The problem is that this biblical example does not at all prove what those who use it think it does.
The background to Paul’s correction of Peter was the claim of some first-century Jewish Christians that Gentile converts needed to observe the entire Mosaic law, specifically with respect to circumcision.
But at the Council of Jerusalem (Acts 15) Peter decided against the Judaizers.
Now therefore why do you make trial of God by putting a yoke upon the neck of the disciples which neither our fathers nor we have been able to bear?

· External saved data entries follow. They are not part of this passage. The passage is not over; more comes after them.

Computed values

Ba5Sr4Mg (space group P4/mmm), (101) surface, 12.9 Å film by DFT (r2SCAN) => density of states within about 0.2 eV of the Fermi level 1.504 states/eV per atom
ScGa3Al2N6 (space group P-4m2, tetragonal), neutral N monovacancy (site 2 of 3), 48-atom simulation cell, with respect to the elemental phases by hybrid DFT (HSE06) (remark: doubtful: it includes the strain energy of another functional's geometry) => formation energy 4.97 eV
W9NiSi6 (space group C2, monoclinic) by optPBE-vdW => density of states within about 0.4 eV of the Fermi level 0.492 states/eV per atom
ScRh6P4 (space group P-6), Ag substituting for Rh (11-fold site), 1 in 18 by DFT (PBEsol) => density of states within about 0.4 eV of the Fermi level 0.451 states/eV per atom
In5Ge (space group Cmmm, orthorhombic) by hybrid DFT (HSE06) => density of states within about 0.2 eV of the Fermi level 0.378 states/eV per atom
Al2BP2As (space group I-4m2, tetragonal) by r2SCAN+D4+SOC => mean electron effective mass 0.34 electron masses
CoPtNi2Al4 (space group P4mm) by AM05 => density of states within about 0.4 eV of the Fermi level 0.461 states/eV per atom, spin polarisation near the Fermi level 3.97 %, largest spin moment on one atom 0.351 μB
HfTi3C2N2 (space group R3m, rhombohedral) by r2SCAN+SOC (remark: doubtful: it includes the strain energy of another functional's geometry) => formation energy -1.49 eV per atom
Li3SrNb4O12 (space group Im-3, cubic) by r2SCAN+rVV10 => density of states within about 0.4 eV of the Fermi level 0.147 states/eV per atom
KBa2BiO5 (space group Immm, orthorhombic) by DFT (r2SCAN) => mean electron effective mass 0.76 electron masses
Sc2IrNi3 (space group R-3m) by SOGGA => formation energy -0.61 eV per atom
Zn4Se3Te (space group I-42m, tetragonal), neutral native Te interstitial, 32-atom simulation cell, with respect to the elemental phases by mBEEF (remark: doubtful: it includes the strain energy of another functional's geometry) => formation energy 3.03 eV
ScTaAl4 (space group F-43m), Hf substituting for Sc, 1 in 4 by hybrid DFT (HSE06) => substitution energy 0.18 eV
Ba6Zn2HgIn3 (space group Immm, orthorhombic) by DFT (r2SCAN) => density of states within about 0.4 eV of the Fermi level 0.738 states/eV per atom, shear modulus (Hill average) 14.74 GPa, Young's modulus (Hill average) 36.77 GPa, highest zone-centre vibration of the computed cell 93.21 cm⁻¹, energy of mixing from Ba2ZnIn and Ba2HgIn in the Fm-3m structure -0.052 meV/atom, Poisson's ratio (Hill average) 0.247
LaNiAgSi2 (space group P4/nmm) by DFT (PBEsol) => lowest optical phonon at the zone centre (negative if imaginary) 95.01 cm⁻¹
Ni2Mo3O8 (space group P63mc, hexagonal), Nb dopant on a Mo site, substitution level 1/6 by PBEsol+U => largest spin moment on one atom 1.804 μB
NbWRuCo5 (space group Pmm2), neutral W-on-Ru antisite, 32-atom cell by r2SCAN+SOC => density of states within about 0.4 eV of the Fermi level 0.781 states/eV per atom
ZrTiSe4 (space group P2/m, monoclinic) by HSE06+D3(BJ) => theoretical band gap 0.42 eV
K3NbSe2Te2(110) slab (space group Fmm2, orthorhombic), 16.2 Å thick layer by HISS => ionization potential 5.83 eV
MgPb2S2Se(11-20) slab (space group P3m1, trigonal), 10.1 Å thick layer by r2SCAN+rVV10 (remark: doubtful: it includes the strain energy of another functional's geometry) => surface energy 0.61 J/m²
Fe2Pt3(100) slab (space group Fdd2, orthorhombic), 6.9 Å thick layer by DFT (LDA) => net magnetic moment 1.45 μB per atom
V4Cr3 (space group Cm), (010) surface, 4.3 Å film by BLYP (remark: doubtful: it includes the strain energy of another functional's geometry) => surface energy 2.67 J/m²
Ba7PbSi4O16 (space group Pm) by hybrid DFT (HSE06) (remark: doubtful: it includes the strain energy of another functional's geometry) => energy of mixing from Ba2SiO4 and Pb2SiO4 in the Pnma structure 4.633 meV/atom
Sc4Hf3Zr3Co4 (space group P-1) by hybrid DFT (HSE06) => theoretical band gap 0.00 eV
LaRu2Sb2(101) slab (space group I4/mmm, tetragonal), 8.2 Å thick layer by N12 => density of states within about 0.2 eV of the Fermi level 1.007 states/eV per atom
TiCoNi2Si2 (space group P21/m), neutral Ti-on-Si antisite (7-fold site), 24-atom cell, from the pure elements by r2SCAN-L (remark: doubtful: it includes the strain energy of another functional's geometry) => formation energy 1.17 eV
Au2Cu3 (space group R-3m), (0001) surface, 3.6 Å film by HSE12 (remark: doubtful: the k-mesh, or the interpolation on it, may be too coarse) => work function 5.06 eV
CaYO2Cl (space group C2/m) by DFT (LDA) (remark: doubtful: it includes the strain energy of another functional's geometry) => formation energy -3.39 eV per atom
Sr2CaWN4 (space group Pmn21, orthorhombic), Ta dopant on a W site, substitution level 1/4 by DFT (PBEsol) (remark: doubtful) => net spin moment of the cell 0.417 μB, largest spin moment on one atom 0.118 μB
NiAgIn2(010) slab (space group Imm2, orthorhombic), 6.5 Å thick layer by DFT (r2SCAN) (remark: doubtful: the cell's symmetry or starting geometry may have kept it from a lower structure) => surface energy 0.94 J/m²
HfTi2O, (100) film, about 9 Å thick (on the ordered crystal's own axes), with Ge for the outermost Ti by DFT (PBEsol) => mean distance to the nearest neighbour 2.137 Å, height between the outermost atoms 7.241 Å, distance from a replaced site to the nearest atom of the rest of the film 2.308 Å
LaAg3Sb2(10-10) slab (space group P-3m1, trigonal), 4.0 Å thick layer by PBEsol+D3 => work function 3.72 eV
According to PBEsol, Ca4SeSF4 (C2/m) has a VRH shear modulus G of 38.75 GPa, a Hill-averaged Young's modulus of 97.71 GPa, a Γ-point frequency of the computational cell's topmost phonon branch of 319.0 cm-1, a Ca₂SF₂–Ca₂SeF₂ mixing energy (P3̄m1 endmembers as reference) of 4.063 meV atom⁻¹, a νH of 0.261 and an aggregate compressional wave velocity VP of 6.021 km/s.
At the PBEsol level, rock-salt ZrN (Fm-3m) (-2.4% biaxial strain in the (111) plane) shows a lowest zone-centre optic mode frequency (negative when imaginary) of 520.6 cm-1.
At the PBEsol level, BaPO₃ (R3m) shows a lowest zone-centre optic mode frequency (negative when imaginary) of -31.40 cm-1.
At the PET-OMat-S (machine-learned potential) level, Au₂HgSiTe₄ (I4̄2m) shows an atomic volume of 32.0 Å³ per atom.
According to HSE06, the gold silver antimonide AuAg₄Sb (P2/m) has a N(E) within ~0.4 eV of EF of 0.238 states/eV per atom.
At the PBEsol level, Sn₃Ge₃Pb₂ (R3m) shows a lowest zone-centre optic mode frequency (negative when imaginary) of 24.82 cm-1.
At the GW (G0W0@r²SCAN) level, HfSSe (P3m1) (-1.5% (0001) biaxial strain) shows a theoretical E_gap of 1.42 eV.
According to PBEsol, Zn₄SeS₂Te (Cm) has an atomic volume of 22.1 Å³ per atom.
At the LDA level, Zr4CN3 (R-3m) shows a N(E) within ~0.2 eV of EF of 0.290 states/eV per atom.
According to PET-OMat-S (machine-learned potential), the strontium calcium telluride Sr₄CaTe₅ (I4/mmm) has a heat of formation of -1.72 eV atom⁻¹.
According to LAK, the lithium silver zinc bromide LiAgZnBr₄ (I4̄) (remark: doubtful: it includes the strain energy of another functional's geometry) has an Ag₂ZnBr₄–Li₂ZnBr₄ mixing energy (I4̄ endmembers as reference) of 3.608 meV atom⁻¹.
According to TPSS, GaAl₃Sb₃As (Pm) has a theoretical E_gap of 0.40 eV.
At the HSE06 level, the lutetium zirconium sulfide Lu₂Zr₂S₇ (Fd3̄m) shows a theoretical minimum direct band gap of 1.351 eV.
At the r²SCAN+rVV10 level, Li₂ZnSnSe₂Te₂ (C2) shows a harmonic average of the effective mass of holes over crystal directions of 0.482 m0.
According to LDA, SnSTe (P63mc) has a heat of formation of -0.24 eV atom⁻¹.
At the PET-OMAD-S (machine-learned potential) level, Ir₃SnPb₂ intermetallic (R32) shows a VRH shear modulus G of 42.00 GPa, a Hill-averaged Young's modulus of 114.8 GPa, a Γ-point frequency of the computational cell's topmost phonon branch of 183.4 cm-1, an IrSn–IrPb mixing energy (P63/mmc endmembers as reference) of 6.068 meV atom⁻¹, a νH of 0.366 and an aggregate compressional wave velocity VP of 3.620 km/s.
According to r2SCAN, TlAsF₄ (C2) has a c lattice constant of 6.306 Å, a mass density of 5.257 g/cm3, a mean nearest-neighbor separation of 1.988 Å and a β (conventional cell) of 108.8 deg.
At the PET-OMAD-S (machine-learned potential) level, Ba₂Cu₂STe₂ (C2/m) shows a VRH shear modulus G of 15.69 GPa, a Hill-averaged Young's modulus of 41.91 GPa, a Γ-point frequency of the computational cell's topmost phonon branch of 268.3 cm-1, a νH of 0.336, an aggregate compressional wave velocity VP of 3.218 km/s and a polycrystalline shear wave velocity of 1.601 km/s.
According to TM, SnGe₅C₂ (R3m) (-1.5% (0001) biaxial strain) has a N(E) within ~0.2 eV of EF of 0.108 states/eV per atom.
According to PBEsol, the barium calcium antimonide BaCaSb (P4/nmm) (remark: doubtful: the average over energy may be far from the value at the Fermi level itself, and can even change the other way) has a N(E) within ~0.4 eV of EF of 1.160 states/eV per atom.
According to r2SCAN, Ba₄H₄At₃I (I4mm) (remark: without LO-TO splitting) has a highest Γ-point phonon frequency of 819 cm-1.
According to HSE06, ZrGeC₂ (P3m1) has a theoretical minimum direct band gap of 1.966 eV and a harmonic average of the effective mass of holes over crystal directions of 1.061 m0.
At the MN15-L level, the cobalt manganese nickel boride Co₂MnNiB₂ (Fmm2) (remark: doubtful) shows a total magnetic moment per atom of 0.22 Bohr magnetons per atom.
At the r2SCAN level, Zr4CuAg (P4/mmm) shows an atomic volume of 20.3 Å³ per atom.
At the HSE06 level, RuAl₃ intermetallic (Pmmn) (in the AgAl₃ lattice) shows a N(E) within ~0.2 eV of EF of 0.471 states/eV per atom.
At the PBEsol level, RaCd2Sb2 (P-3m1) (at 2 GPa) shows a lowest zone-centre optic mode frequency (negative when imaginary) of 39.26 cm-1.
At the r2SCAN level, KRbAuBr₃I (Pm) shows an atomic volume of 37.9 Å³ per atom.
According to SCAN+rVV10, Ga₃B₂P₃Sb₂ (R3m) (-0.5% (0001) biaxial strain) has a N(E) within ~0.2 eV of EF of 0.110 states/eV per atom.
According to WC, MgV2Rh3 (P4/mmm) has a N(E) within ~0.2 eV of EF of 1.163 states/eV per atom and a maximum atom-resolved spin moment of 0.000 μ_B.
At the r²SCAN+SOC level, SrCaRu2P2 (Imma) (remark: doubtful: it includes the strain energy of another functional's geometry) shows a SrRuP–CaRuP mixing energy (P4/nmm endmembers as reference) of -0.101 meV atom⁻¹.
According to PET-OMat-S (machine-learned potential), TlCu₂Bi intermetallic (Pmmn) has a VRH shear modulus G of 16.15 GPa, a Hill-averaged Young's modulus of 44.31 GPa, a νH of 0.372, an aggregate compressional wave velocity VP of 2.746 km/s, a polycrystalline shear wave velocity of 1.239 km/s and an elastic Debye temperature θD of 150.0 K.
According to HSE06, MgCu₂ZnGa₂ intermetallic (P3̄m1) has a heat of formation of -0.08 eV atom⁻¹.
When an isolated pair of neutral Al and La atoms (lowest electronic state found, spin-unrestricted) is calculated with scalar-relativistic r²SCAN, the 2M_S at R = 1.3 Å is 0.00, the 2M_S at R = 1.4 Å is 0.00, the 2M_S at R = 1.5 Å is 0.00, the 2M_S at R = 1.6 Å is 0.00, the 2M_S at R = 1.8 Å is 0.00 and the 2M_S at R = 2 Å is 0.00.
When MoCl5 adsorbed on amorphous Al2O3 with 7.2 OH per nm² (1.11 nm² cell, gas at 10 Pa) is calculated with transition-state theory on rev-vdW-DF2//r²SCAN+rVV10 (remark: not checked against measurements; includes a rearrangement of the surface; one patch of a glass that a learned potential made; the reference surface relaxed to a lower form; the slab has a lower form), the log10 of the fractional coverage of physisorbed or chemisorbed intact molecules in equilibrium with the gas at 250 °C, not counting reactions is 0.0.
We ran a mean-field microkinetic model on rev-vdW-DF2 (worse than guessing on published processes) on thermal ALD of Mo on Mo(110) from MoHCp(CO)3, then H2O (doses: 10 Pa for 2 s then 100 Pa for 10 s, with 5 s purges) (remark: this model missed its lab check; the model has no sink for the precursor's carbon, so any that stays limits growth; saturation is unsure, as dense layers rebuild the surface; no growth of Mo, with solid C favoured; that may be false, as this functional puts deposition too far uphill) and found that its net per-cycle Mo growth at 100 °C is 0.00 atoms/nm² and its net per-cycle Mo growth at 300 °C is 0.021 atoms/nm².
We ran BEEF-vdW on rev-vdW-DF2 geometries on an ordered monolayer of the thiol C11H25NS (R-SH → RS* + ½ H2, R = 11-aminoundecyl) on pristine (111) facet of Au (3.92 molecules per nm², 2 per cell) (remark: not checked against measurements; without the herringbone reconstruction) and found that its surface work function prior to functionalisation is 5.39 eV.
We ran LDA on r²SCAN+rVV10 geometries on a short-circuited SrRuO3/PbTiO3/SrRuO3 (001) capacitor with a tetragonal P4mm film and RuO2-terminated electrodes (17 cation planes thick, ending in PbO, cubic perovskite SrRuO3 strained to fit the film, abrupt single-domain model, with Ba in place of all the outermost cations at its top interface, at the top electrode) (remark: the same calculation in r2SCAN+rVV10 missed its lab check; carriers spilled into the film in r2SCAN+rVV10, so barriers and fields reflect a pinned band edge, not the interface; sensitive to spin; a band edge is near the Fermi level in r2SCAN+rVV10, so carriers may spill into the film; includes any change in the interface's bonding) and found that its electron barrier change ΔΦ_n upon polarization switching (away from the electrode minus toward it) is 1.49 eV.
We ran rev-vdW-DF2 on the reaction N2* → 2 N* on Si-terminated C54-TiSi2(111) (remark: not checked against measurements) and found that its ΔE_rxn (species adsorbed separately) is -2.12 eV.
When the O atom (of those within 4 Å) whose 1s level changes most at an O vacancy (charge +2) in non-crystalline In–Ga–Zn oxide with [In]:[Ga]:[Zn] = 4:2:3 is calculated with LAK on r²SCAN geometries (remark: such values missed their lab check; a learned potential made the glass; some sites aren't minima in HSE06; some sites include a lasting rearrangement of the glass), the average absolute ¹⁷O quadrupole coupling constant C_Q for 21 sites is 3.16 MHz, the minimum magnitude of the ¹⁷O quadrupolar coupling constant C_Q over 21 sites is 1.27 MHz, the maximum magnitude of the ¹⁷O quadrupolar coupling constant C_Q over 21 sites is 5.49 MHz, the site-to-site variation in the absolute ¹⁷O quadrupole coupling constant C_Q (1σ, 21 sites) is 1.27 MHz, the size of the quadrupole coupling C_Q of ¹⁷O (mean over the 3 sites where it's bonded to 2 In, 1 Ga and 1 Zn) is 1.73 MHz and the 3-site mean of the magnitude of C_Q = eQV_zz/h for O-17 bound to 3 In and 1 Zn is 3.07 MHz.
We ran r²SCAN with HSE06 band edges on cobalt at an interstitial site in cubic AlAs (with the pure elements as reservoirs) (remark: a lower state may be missing; not checked against measurements) and found that its formation energy with the Fermi level at midgap is 1.52 eV and its thermodynamically stable charge state at E_F = E_VBM + E_g/2 is 1 e.
We ran rev-vdW-DF2 on adsorbed AlCp(N(CH3)2)2 on the Al–Ni-terminated (110) surface of NiAl (remark: this method missed its lab check on binding energies) and found that its ΔG_ads (harmonic approximation, 200 °C, 10 Pa) is -0.79 eV, its ΔG_ads (harmonic approximation, 300 °C, 10 Pa) is -0.45 eV and its ΔG_ads (harmonic approximation, 400 °C, 10 Pa) is -0.12 eV.
When the (110)_bcc//(111)_fcc Ta/Al interphase boundary (listed from the bottom up, matched at 5:6 surface cells, strained by up to 2.3%, each crystal's close-packed rows turned from the last one's by 19°) is calculated with LAK + Landauer transport (remark: the same calculation in r2SCAN missed its lab check; an idealized interface), the Sharvin-corrected specific resistance is 1.22 fΩ m², the mean electron reflectance for upward incidence from the lower Ta is 66.9 %, the electron reflection coefficient R (mean), top Al side incidence is 62.3 % and the area-normalized Landauer conductance is 0.5314 ×10¹⁵ S/m².
When the gas-phase ion-pair formation e⁻ + Pt(CO)2(PH3) → Pt(CO)2⁻ + PH3⁺ + e⁻ is calculated with B2GP-PLYP-D3(BJ)//ωB97X-D3(BJ) (remark: not checked against measurements), the thermodynamic threshold energy at 0 K is 9.79 eV.
We ran r2SCAN on an O atom (bonded to 3 In and 1 Ga at 1.93 to 2.35 Å) in non-crystalline In–Ga–Zn oxide with [In]:[Ga]:[Zn] = 2:2:1 (defect-free, quenched sample 8) (remark: such values missed their lab check; a learned potential made the glass) and found that its C_Q(¹⁷O) is 2.76 MHz and its quadrupole asymmetry parameter η is 0.42.
We ran CCSD(T)//PBE0-D3(BJ) on the gas-phase reaction [Cu(OiPr)]2 → 2 Cu(OiPr) (remark: not checked against measurements) and found that its dissociation enthalpy ΔH at 298 K is 252.6 kJ mol⁻¹.
When the reaction O-H* + RuCp2 → O-Ru(C5H5)* + CpH (RuCp2 = bis(cyclopentadienyl)ruthenium) on amorphous SiO2 with 4.1 OH/nm² (1.45 nm² cell, gas at 10 Pa) is calculated with transition-state theory on r²SCAN+rVV10 (remark: this method missed its lab check on sticking probabilities; one patch of a glass that a learned potential made; the adsorbed and transition states count from slightly different forms of the surface; the reference surface relaxed to a lower form; the slab has a lower form), the Arrhenius activation energy E_a with the adsorbed state as initial state, T = 250 °C is 1.55 eV, the log10 of the prefactor of the reaction from the adsorbed state in s⁻¹ at 250 °C is 11.9 and the log10 of the surface reaction rate constant relative to the adsorbed state, k in s⁻¹, T = 250 °C is -3.1.
When SiH3 on tetragonal WSi2(112) with Si termination is calculated with rev-vdW-DF2 (remark: this method missed its lab check; some starts fell apart, so it may be short-lived), the E_form using SiH4 gas and H2 gas as references is -0.83 eV.
We ran rev-vdW-DF2 on the reaction Ru(Me-amd)2(CO)2(g) + SiH4(g) → Ru(s) + SiH3N(C(CH3)(NCH3))(CH3)(g) + CH3NHCHCH2(g) + CH2NH(g) + 2 CO(g) (Me-amd: N,N'-dimethylacetamidinate) (remark: this method missed its lab check, putting depositions too far uphill) and found that its ZPE-uncorrected reaction energy (electronic energies only) is 2.64 eV, its reaction free energy at 200 °C with each gas at 1 bar is 0.31 eV, its reaction free energy at 300 °C with each gas at 1 bar is -0.15 eV and its reaction free energy at 400 °C with each gas at 1 bar is -0.61 eV.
Simulation summary

Task: estimate the DFT (PBE) result for hexagonal CsPt3 (space group P6_3/mmc).
Answer: heat of formation -0.15 eV atom⁻¹

Q: What does DFT (r2SCAN) give for orthorhombic LiIn(CN2)2 (space group Pbcn)?
A: The crystallographic density D_x is 3.54 g/cm^3, the energy relative to competing phases is -23 meV per atom and the atomization energy per atom is 5.09 eV atom⁻¹.

Task: estimate the DFT (r2SCAN) result for tetragonal AcGaGe (space group I-4m2).
Answer: heat of formation -0.77 eV atom⁻¹

Q: What does DFT (r2SCAN) give for the orthorhombic AgHg(100) surface (space group Pmma)?
A: The surface energy γ is 0.57 J/m².

Task: estimate the DFT (PBE) result for the cubic Hf3Al(110) surface (space group Pm-3m) (alternative termination).
Answer: surface energy γ 1.99 J/m²

Task: estimate the r²SCAN+rVV10 result for monoclinic Ca2P2Se6 (space group P2_1/c).
Answer: heat of formation -1.06 eV atom⁻¹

But we believe that we shall be saved through the grace of the Lord Jesus, just as they will. … Therefore my judgment is that we should not trouble those of the Gentiles who turn to God.
Peter, as pope, made a judgment binding on the whole Church. His judgment was correct. And Paul—note this—did not resist that judgment. In fact, he taught it himself, and with some vehemence.
But what happened is that Peter was something of a hypocrite and a coward. Paul describes the incident at Antioch in Galatians 2:11-13. It used to be, says Paul, that Peter ate openly with the uncircumcised Gentiles. But when the Judaizers began to criticize him for this, Peter became afraid and would no longer sit down with the Gentiles. Peter, says Paul, was “self-condemned” by this action. And so he “opposed him openly.”
Now, at issue here was not Peter’s teaching but Peter’s actions. Peter was “self-condemned” because his behavior was contrary to what he taught as pope. Peter was sinning, and Paul was calling him out on his sin. The incident at Antioch has no larger meaning than that.
Peter’s teaching was authoritative and not in doubt. But no one denies that popes are capable of cowardly, hypocritical, and sinful behavior. And it is a spiritual work of mercy to correct a sinner, even if he is the pope. That has nothing, however, to do with correcting the pope in his formal teaching.
So let’s retire this “Paul corrected Peter” nonsense. If Pope Francis were dumping the Vatican trash into the Tiber River, and Cardinal Burke were to say, “Holy Father, this is not consistent with Laudato Si,” then you would have a parallel to St. Paul.